Aye, our little 2 kVA diesel is just a tad noisey but rather than than no heat in the middle of winter and ice has brought the lines down.

Uur set burns about a litre of (red) diesel per hour, so approx

80p/hour. A litre of diesel contains about 10 kWhr of energy. I doubt our peak load is a kW so overall efficiency is
Reply to
Dave Liquorice

It's always been obvious that renewables + energy storage would be pretty nifty, but without storage not a lot of good.

Just possibly, by pushing it all down to the individual level, something can be done to improve the situation before Putin (or whoever) turns off the taps.

NiFe anyone?

I see a lot of firewood logs stacked in city centre basements; maybe some think a problem is already developing.

You can exist (I won't say live) with 4 watt LED lamps turned on only when a sensor detects a human presence in the room, you can look at the internet via a Raspberry PI and a tablet, and two or three layers of clothing and a cap on your head will allow existence without heating. (Your wife will leave you for someone with more purchasing power, but a

40 watt electric blanket will make up for the heat loss at least, while other expenses might even decrease :-).
Reply to
Windmill

That sounds about right to me.

I'd hope to be paying the lower figure for a 4 pole 1500rpm 50Hz generator head.

I've got a suitable basement location. It's where the existing Mexico Super 100 boiler lives at the moment. Obviously, I'm planning on running the engine at a nice sedate pace of1500 rpm inside a suitable soundproofed enclosure. It's literally only meant to replace the function of the original boiler. The 20% surplus electricity is going to be dumped into the mains supply connection.

Basically I'm turning the current boiler's 79.2% efficiency (20.8% loss) into high value electric energy (turning the efficiency equation on its head so to speak).

There'd be no sense at all in running a micro CHP generator _without_ a connection to the grid otherwise you're going to have a problem storing all that surplus electrical energy - the grid makes an excellent storage facility.

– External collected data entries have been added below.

Calculated properties

formula; symmetry; case; observed; functional; remark; result
Nb2CoSi2; C2/m; (0 1 0)-oriented surface, t_film = 3.7 Å; -; HSE06; -; work function 4.47 eV
HfPd9Zn2; P4/mmm; In substituting for Zn, 1 in 4; -; HSE06; -; density of states within about 0.4 eV of the Fermi level 0.535 states/eV per atom
Sc5As4Se; I4/m; (1 1 0)-oriented surface, t_film = 6.0 Å; -; LDA; -; calculated band gap 0.00 eV
CaTi2Ir2; I4/mmm; neutral Ca on the Ti site (Ca_Ti), 25-atom supercell, referenced to the pure elements; -; r²SCAN; -; formation energy 2.02 eV
SrAg5; F-43m; Zr substituting for Sr (Zr_Sr), substituted fraction x = 1/4; -; HSE06; doubtful: it includes the strain energy of another functional's geometry; substitution energy 1.64 eV
Au7Ag2In2; C2/m; neutral Ag on the Au site (Ag_Au) (10-fold site), 33-atom supercell, referenced to the pure elements; -; PBEsol; -; formation energy 0.21 eV
NpSi3; P4/mmm; Sr substituting for Np (Sr_Np), substituted fraction x = 1/8; -; r²SCAN; doubtful; net spin moment of the cell 3.224 μB
Zr3RuZn2; P-3m1; (10-10) surface, 4.0 Å film; -; r2SCAN+SOC; doubtful: it includes the strain energy of another functional's geometry; surface energy 1.87 J/m2
Ti2TaNbC4; P4mm; (1 1 0)-oriented surface, t_film = 8.8 Å; -; PBEsol; -; density of states within about 0.2 eV of the Fermi level 0.213 states/eV per atom
full-Heusler CrCo2Ge; -; neutral vacancy on the Ge sublattice (V_Ge), 32-atom supercell, referenced to the pure elements; -; r²SCAN; -; formation energy 4.20 eV
SrMg11Ni; P-1; neutral interstitial N atom (N_i), 26-atom supercell; -; LDA; -; density of states within about 0.4 eV of the Fermi level 0.501 states/eV per atom
Pd5Si; Cmcm; neutral vacancy on the Pd sublattice (V_Pd) (next to 12 Pd), 36-atom supercell, Si-rich conditions; -; HSE06; doubtful: it includes the strain energy of another functional's geometry; formation energy 0.63 eV
ZrNb2MoS8; Imm2; neutral H interstitial, 24-atom cell; -; HISS; -; largest spin moment on one atom 0.595 μB
YTaN2O; Pmc21; -; -; HSE12+SOC; -; bulk modulus 187 GPa
Hf3CoGe2; Pnma; -; -; OFR2; -; density of states within about 0.4 eV of the Fermi level 0.618 states/eV per atom
hcp Co; -; Ga substitutional (Ga_Co), substituted fraction x = 1/36; -; r²SCAN; -; "density of states within about 0.4 eV of the Fermi level 0.846 states/eV per atom; spin polarisation near the Fermi level -66.67 %; largest spin moment on one atom 1.847 μB"
ZrRuCoGa; F-43m; (1 1 0)-oriented surface, t_film = 6.5 Å; -; r²SCAN; doubtful; density of states within about 0.2 eV of the Fermi level 0.777 states/eV per atom
CsGdZnTe3; Cmcm; neutral vacancy on the Te sublattice (V_Te) (6-fold site), 36-atom supercell; -; r²SCAN; -; "net spin moment of the cell 42 μB; largest spin moment on one atom 7.052 μB"
Ag3PtF7; Cm; neutral Pt on the Ag site (Pt_Ag) (8-fold site), 33-atom supercell; -; PBEsol; -; "calculated widest gap near the Fermi level 0.201 eV; calculated gap between filled and empty levels 0.000 eV"
Ta3Nb4C7; R-3m; -; -; PBEsol; -; density of states within about 0.4 eV of the Fermi level 0.335 states/eV per atom
RhAsS; P213; (001) surface, 5.8 Å film; -; PBEsol; -; surface energy 1.23 J/m2
wurtzite-stannite Cu2CdGeS4; Pmn21; Au substituting for Cd, 12.5% Au; undoped Cu2CdGeS4 (wurtz-stannite, Pmn21): band gap = 2.0 eV (300 K, average or recommended value); PBEsol+D3(BJ); -; "calculated widest gap near the Fermi level 0.434 eV; calculated gap between filled and empty levels 0.000 eV"
InAlPAs; Pmm2; (1 0 0)-oriented surface, t_film = 10.2 Å; -; HSE06; -; surface energy 0.73 J/m2
CoC4N2H4Cl2; -; P substituting for C (P_C) in a sheet, substituted fraction x = 1/8; -; HISS; doubtful: the run may have ended in a false, metastable or unconverged electronic or spin state; "calculated widest gap near the Fermi level 2.029 eV; calculated gap between filled and empty levels 2.029 eV; net spin moment of the cell 3 μB; largest spin moment on one atom 0.949 μB"
Na4Al2Sc2Te3Se5; Cm; -; -; LDA; -; hole mass (harmonic mean over directions) 0.309 m_e
wakefieldite (YVO4); -; Nb substituting for vanadium (Nb_V), substituted fraction x = 1/6; undoped YVO4 (I41/amd): band gap = 3.8 eV; HSE06; -; "calculated widest gap near the Fermi level 4.567 eV; calculated gap between filled and empty levels 4.567 eV"
ferroelectric LiNbO3; R3c; -; band gap = 4.2 eV (trigonal, single crystal); HSE06; -; "calculated widest gap near the Fermi level 5.037 eV; calculated gap between filled and empty levels 5.037 eV"
Ge2TeSe6; C2/m; -; -; r2SCAN+rVV10; -; formation energy -0.10 eV/atom
Ti3Nb2Ru5; P4/mmm; -; -; HSE06; -; calculated band gap 0.00 eV
Zr2Pt2Ga; C2/c; (0 1 0)-oriented surface, t_film = 11.2 Å; -; r2SCAN+SOC; doubtful: it includes the strain energy of another functional's geometry; surface energy 1.82 J/m2
YAlN2; Pna21; (1 0 0)-oriented surface, t_film = 11.9 Å; -; LDA; doubtful: it includes the strain energy of another functional's geometry; surface energy 1.58 J/m2
Li4IrO5; I4/m; F substituting for O (F_O) (next to 1 Ir and 5 Li), 20% F substitution; -; r²SCAN; -; "lattice constant c 3.867 Å; mean distance from the doped site to its 6 nearest neighbours 2.142 Å; change in volume per atom 3.616 %"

From the viewpoint of the PSUs, it's far less problematic than home PV generation since it contributes to the grid during peak demand periods rather than during low demand periods. The mains gas consumption remains pretty well unchanged eliminating the "Robbing Peter to pay Paul" factor.

I expect this type of co-generation would be favoured the most by the PSUs but they don't have any say in this and it seems the eco green bollocks has decreed that the FIT rates be the least favourable of the lot for CHP.

Reply to
Johny B Good

Isn't 2kW the maximum size for CHP?

You don't expect to be allowed to DIY install this "CHP" generator and get the FIT payments, do you?